DNR Providing Funds to Replace Lead Pipes
CBS 58—The Wisconsin Department of Natural Resources is providing funding to 38 municipalities help keep lead out of drinking water.
The DNR awarded a total of $14.5 million, which will be used to replace privately owned lead service lines, which bring water in to your home. About half of the lead service line, from the water main to the curb-, is owned by the city, the rest is the homeowner’s responsibility and that’s the portion the DNR money will replace.
“The reason we needed to do that is because in Wisconsin, utilities are not able to use utility rates to pay for any work on private property,” said Robin Schmidt, the chief of the environmental loans section at the DNR.
One of the cities getting money to replace privately owned lead service lines is Cudahy. The city will use the $300,000 it received this fall, while replacing water mains along Packard avenue, between Cudahy Avenue and the St. Francis border.

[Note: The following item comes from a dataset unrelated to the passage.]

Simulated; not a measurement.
{"property": "the formation energy of a kink in a step, from a kinked vicinal face", "crystal": "fcc Ag", "terrace": "(100)", "step": "the step along [011]", "kinked_faces": "(29 -5 3)", "series": ["Kinks in the step along [011] on Ag(100), by the kinks' spacing", "Kinks every 4 periods in the step along [011] between the (100) terraces of fcc crystals, by the crystal"], "method": "Plane-wave PAW DFT in VASP 6.6.1, in r²SCAN+rVV10, PBEsol, RPBE and LDA, with the dataset Ag (made for PBE), a cutoff of 400 eV and 0.3 eV of first-order Methfessel–Paxton smearing, from which the energies are extrapolated to none. In rVV10, b is 11.95. PBEsol relaxed the atoms, keeping their symmetry, until no force passed 0.009 eV/Å, with rough real-space projectors and at least 8 k-points in the whole zone. Each method's energy is a single point on that structure, stretched to the method's own bulk lattice, on at least 34 k-points in PBEsol and as dense a mesh in the others. The runs have no spin. There is no spin–orbit, zero-point or thermal term. No reconstruction was tried, though some real faces and edges have one.", "definitions": "At a kink a step moves sideways by one row of atoms. Its energy is that of a vicinal face with regularly kinked steps, less that of its terraces, from flat slabs, and less that of the same length of straight step, from a vicinal face with nearly the same terraces' width and thickness. It includes the kinks' interaction at this spacing. The distance between thermal kinks is an estimate for independent single kinks with no vibrational entropy: a × (1 + exp(ε/kT)/2), where a is the spacing of the edge's atoms and ε is the kink's energy. Each slab was cut from the bulk crystal with a centre of inversion, so that its two faces are alike, and no atom is held. Lengths are in Å, and atoms are listed from the outermost in. Neighbours are those within 3.44 Å as cut. An atom's move and the mean change in its distances to them are from the slab as cut. Its d centre is the mean energy of its filled d states, relative to the Fermi level.", "known_errors": "This method missed our check against ten measured kink energies. r²SCAN+rVV10's median error was 24% (PBEsol 29%, LDA 37%, RPBE 20%), which is worse than the 13% of guessing their median, though 29 of 32 clearly different pairs came in the right order. Its seven values on Cu, Ag, Ni and Pt were from 17% low to 29% high. On Pb one was 60% high and the other negative, and on TiN it was four times a value that was inferred from a step's stiffness. A kink's energy is a smaller difference than a step's, and comes from thinner slabs. In PBEsol tests, slabs 18 Å thick moved three kinks' energies on Cu and Rh by 8 to 12 meV (3 to 9%), and one on Mo from −6 to +30 meV.", "kink_energy_meV": {"r²SCAN+rVV10": 103, "PBEsol": 104, "RPBE": 91, "LDA": 107}, "agreement": "The methods agree on its sign, and their range is 16% of their mean.", "changes_in_PBEsol's_kink_energy_in_numerical_checks": {"slabs about 9.5 Å thick in place of 12.5": "+29 meV (28%)", "a k-mesh about 1.25 times as coarse each way": "+23 meV (22%)"}, "mean_distance_between_thermal_kinks_nm": {"25 °C": {"r²SCAN+rVV10": 8.3, "PBEsol": 8.6, "RPBE": 5.2, "LDA": 9.6}, "200 °C": {"r²SCAN+rVV10": 2.1, "PBEsol": 2.1, "RPBE": 1.6, "LDA": 2.3}, "400 °C": {"r²SCAN+rVV10": 1.1, "PBEsol": 1.2, "RPBE": 0.97, "LDA": 1.2}}, "straight_step's_energy_at_this_thickness_meV_per_period": {"r²SCAN+rVV10": 148, "PBEsol": 134, "RPBE": 75, "LDA": 149}, "in_PBEsol": {"kinked_slabs": [{"kinks'_spacing_ang": 11.5, "terraces'_mean_width_ang": 10.4, "missing_neighbours_per_kink_beyond_the_straight_step's": 1.0, "fall_in_the_kink's_energy_by_relaxation_meV": 29, "face": "(29 -5 3)", "atoms": {"Ag": 89}, "thickness_in_the_terrace's_layers": 6.1, "cell_ang": [[11.823, 0.0, 0.0], [1.043, 10.286, 0.0], [0.0, 0.0, 24.1]], "upper_face's_atoms_that_lack_neighbours": ["Ag at 5.60 9.37 17.93; 6 neighbours; moved by +0.04 -0.06 -0.15; bonds -2.6%; d centre -3.99 eV", "Ag at 8.35 8.69 17.81; 7 neighbours; moved by +0.00 -0.05 -0.13; bonds -1.9%; d centre -4.05 eV", "Ag at 11.11 8.01 17.69; 7 neighbours; moved by -0.02 -0.06 -0.12; bonds -1.7%; d centre -4.04 eV", "Ag at 2.07 7.34 17.57; 7 neighbours; moved by -0.02 -0.05 -0.10; bonds -1.5%; d centre -4.02 eV", "Ag at 4.86 6.69 17.46; 8 neighbours; moved by -0.01 -0.01 -0.07; bonds -0.9%; d centre -4.09 eV", "Ag at 7.64 6.00 17.34; 8 neighbours; moved by -0.01 -0.02 -0.06; bonds -0.7%; d centre -4.07 eV", "Ag at 10.43 5.32 17.21; 8 neighbours; moved by +0.00 -0.02 -0.05; bonds -0.8%; d centre -4.07 eV", "Ag at 1.39 4.64 17.08; 8 neighbours; moved by +0.00 -0.02 -0.05; bonds -0.8%; d centre -4.06 eV", "Ag at 4.17 3.97 16.96; 8 neighbours; moved by +0.00 +0.00 -0.03; bonds -0.7%; d centre -4.05 eV", "Ag at 6.96 3.30 16.83; 8 neighbours; moved by +0.00 +0.01 -0.02; bonds -0.8%; d centre -4.05 eV", "Ag at 9.74 2.62 16.69; 8 neighbours; moved by +0.00 +0.01 -0.02; bonds -0.8%; d centre -4.05 eV", "Ag at 0.69 1.94 16.55; 8 neighbours; moved by +0.00 +0.02 -0.02; bonds -0.9%; d centre -4.05 eV", "Ag at 3.47 1.26 16.47; 9 neighbours; moved by -0.01 +0.01 +0.04; bonds -0.2%; d centre -4.11 eV", "Ag at 6.27 0.61 16.36; 10 neighbours; moved by +0.01 +0.04 +0.06; bonds +0.0%; d centre -4.19 eV", "Ag at 10.09 10.21 16.23; 10 neighbours; moved by +0.01 +0.04 +0.06; bonds +0.0%; d centre -4.19 eV", "Ag at 1.03 9.53 16.09; 10 neighbours; moved by -0.01 +0.04 +0.07; bonds -0.1%; d centre -4.18 eV", "Ag at 3.77 8.84 15.93; 11 neighbours; moved by -0.06 +0.04 +0.04; bonds -0.3%; d centre -4.30 eV"]}], "straight_slab": {"terraces'_width_ang": 10.0, "face": "(7 -1 1)", "atoms": {"Ag": 22}, "thickness_in_the_terrace's_layers": 6.3, "cell_ang": [[2.868, 0.0, 0.0], [1.434, 10.239, 0.0], [0.0, 0.0, 23.9]], "upper_face's_atoms_that_lack_neighbours": ["Ag at 2.87 8.98 17.79; 7 neighbours; moved by +0.00 -0.06 -0.12; bonds -1.5%; d centre -4.04 eV", "Ag at 2.87 6.21 17.28; 8 neighbours; moved by +0.00 -0.01 -0.07; bonds -0.8%; d centre -4.08 eV", "Ag at 2.87 3.44 16.71; 8 neighbours; moved by +0.00 +0.03 -0.06; bonds -0.9%; d centre -4.07 eV", "Ag at 2.87 0.63 16.24; 10 neighbours; moved by +0.00 +0.03 +0.03; bonds +0.0%; d centre -4.19 eV"]}}, "bulk_lattices_ang": {"r²SCAN+rVV10": {"a": 4.089}, "PBEsol": {"a": 4.055}, "RPBE": {"a": 4.209}, "LDA": {"a": 4.002}}, "doubts": ["Some of these results are doubtful; see the notes after them."], "notes_on_the_results": {"doubts": ["A numerical check moves PBEsol's 104 meV by 29 meV, so the values may be off by about as much."]}, "run_times": ["r²SCAN+rVV10 fit of a bulk lattice, in VASP (1 atoms): 97 s on 16 vCPUs (Intel Xeon).", "PBEsol fit of a bulk lattice, in VASP (1 atoms): 34 s on 16 vCPUs (AMD EPYC).", "RPBE fit of a bulk lattice, in VASP (1 atoms): 71 s on 16 vCPUs (AMD EPYC).", "LDA fit of a bulk lattice, in VASP (1 atoms): 37 s on 16 vCPUs (AMD EPYC).", "PBEsol relaxation of a slab, in VASP, 12 runs (4 to 22 atoms): 73 to 532 s each on 16 vCPUs (AMD EPYC, Intel Xeon).", "r²SCAN+rVV10 single point of a slab, in VASP, 11 runs (4 to 22 atoms): 246 to 1,117 s each on 16 vCPUs (AMD EPYC, Intel Xeon).", "PBEsol relaxation of a slab, in VASP, 2 runs (68 to 89 atoms): 1,171 to 1,765 s each on 32 vCPUs (AMD EPYC).", "r²SCAN+rVV10 single point of a slab, in VASP (89 atoms): 10,472 s on 32 vCPUs (AMD EPYC).", "PBEsol single point of a slab, in VASP, 13 runs (4 to 22 atoms): 103 to 503 s each on 16 vCPUs (AMD EPYC, Intel Xeon).", "PBEsol single point of a slab, in VASP, 3 runs (68 to 89 atoms): 2,671 to 4,425 s each on 32 vCPUs (AMD EPYC, Intel Xeon).", "RPBE single point of a slab, in VASP, 11 runs (4 to 22 atoms): 50 to 794 s each on 16 vCPUs (AMD EPYC, Intel Xeon).", "RPBE single point of a slab, in VASP (89 atoms): 5,596 s on 32 vCPUs (AMD EPYC).", "LDA single point of a slab, in VASP, 11 runs (4 to 22 atoms): 43 to 836 s each on 16 vCPUs (AMD EPYC, Intel Xeon).", "LDA single point of a slab, in VASP (89 atoms): 5,400 s on 32 vCPUs (Intel Xeon)."]}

“The city has been replacing the portion they own when we've done water main relays for about the last ten years, now we are hoping to use this money to encourage residents in this project area to replace their portion,” said Frank Miller, the water superintendent in Cudahy.
The DNR money will be used for the 59 properties in that construction area, where the city will be replacing their portion of the lead pipe.
“We also know that from studies that have been done in Flint, MI, if you only replace the portion of a lead service line that's owned by the municipality and you leave the private lead service line in place, you can actually increase the exposure,” Schmidt said.
Lead is not found in the water source, instead gets in through the lead service lines and lead plumbing, and is most dangerous for children because it stunts development.
While expert say the situation in Wisconsin is not something to panic about, it is important to be aware.
“We are doing a good job with corrosion control, we are minimizing the exposure to lead, but long term I think eventually Flint shows lead is dangerous enough, we just need to get rid of it,” Miller said.
Homeowners in the Cudahy project area will be getting more information in the next week. City officials are still finalizing details, but Miller says they hope to pay for 80 to 100 percent of replacement costs.
The DNR will hand out another $7.5 million to cities next year, but Schmidt says to get rid of all lead service lines will likely take more federal funding.